The music was a classic blend of party jams, with two channels pumping out thumping bass-driven club bangers, a musical selection that seemed to please the crowd. As John Sanderson ’14 put it, “These beats are the center of the sun, molten lava, towering inferno fire flames hot. Name another college that has a silent disco with beats this hot. You can’t.”

There was much less grinding there than at a normal Goodrich event. Also the headphones do create a very individual experience, but and the inability to talk makes it awkward to approach someone. While this ameliorates the typical inhibitions of dancing itself, it does not necessarily work for meeting girls.

The authors discussed grinding with a girl, for the sake of the article (and for science!), and because we like girls, but were ultimately too afraid to take the plunge. Also, our hands were still pretty sticky from Toaster Strudel frosting because someone got a little gluttonous and iced both sides of the strudel. Strudel hands make for awkward dancing. Our bathrobed companion was accosted by a drunk girl visiting campus, but since he had a girlfriend, he swiftly (and, in the spirit of the silent disco, silently) disentangled himself.

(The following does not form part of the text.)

Relaxed structures: WS2

One point defect at a time was put into WS2: S vacancy; W-on-S antisite; W interstitial. The perfect cell has 24 atoms. Its lattice was held, and the atoms relaxed.

A neutral W interstitial in WS2 (P63/mmc), 24-atom cell, relaxed in rev-vdW-DF2 (VASP):
{"group": "P-3m1", "cell": {"a": 6.34, "c": 12.399}, "sites": [["S", "2d", "1/3", "2/3", 0.1191], ["S", "2d", "1/3", "2/3", 0.3809], ["S", "6i", 0.1658, 0.3317, 0.8754], ["S", "6i", 0.1709, 0.3418, 0.6199], ["W", "1b", 0, 0, 0.5], ["W", "2c", 0, 0, 0.2519], ["W", "6i", 0.0103, 0.5051, 0.2501]]}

Eventually we made the mistake of going to the bathroom. We took our headphones off and, when we came back, found we could not get back into the magic of the silent disco afterwards. The inertia of awkwardness took over us, and we quickly decided it was time to go home, order Dominos and watch Jurassic Park.

Ultimately, the silent disco was far and away the dark horse winner of the most enjoyable campus event of the year (all three weeks of it so far). Katheryn Dryer ’14 said it was the best party she’s been to in the last two years. Dryer apparently doesn’t get out much, but we agree with her that the silent disco was inarguably a good time and worth repeating. Maybe, as we get used to the suspension of social awkwardness that the silent disco requires, the experience will start to be less baffling. Personally, these authors doubt that; but it is possible we are just getting too old for all the weird stuff that the young kids are into these days.

Shout out to the girl who grabbed my hand as I was walking out the door. You looked great. I should have tried to dance with you—headphone awkwardness and strudel hands be damned.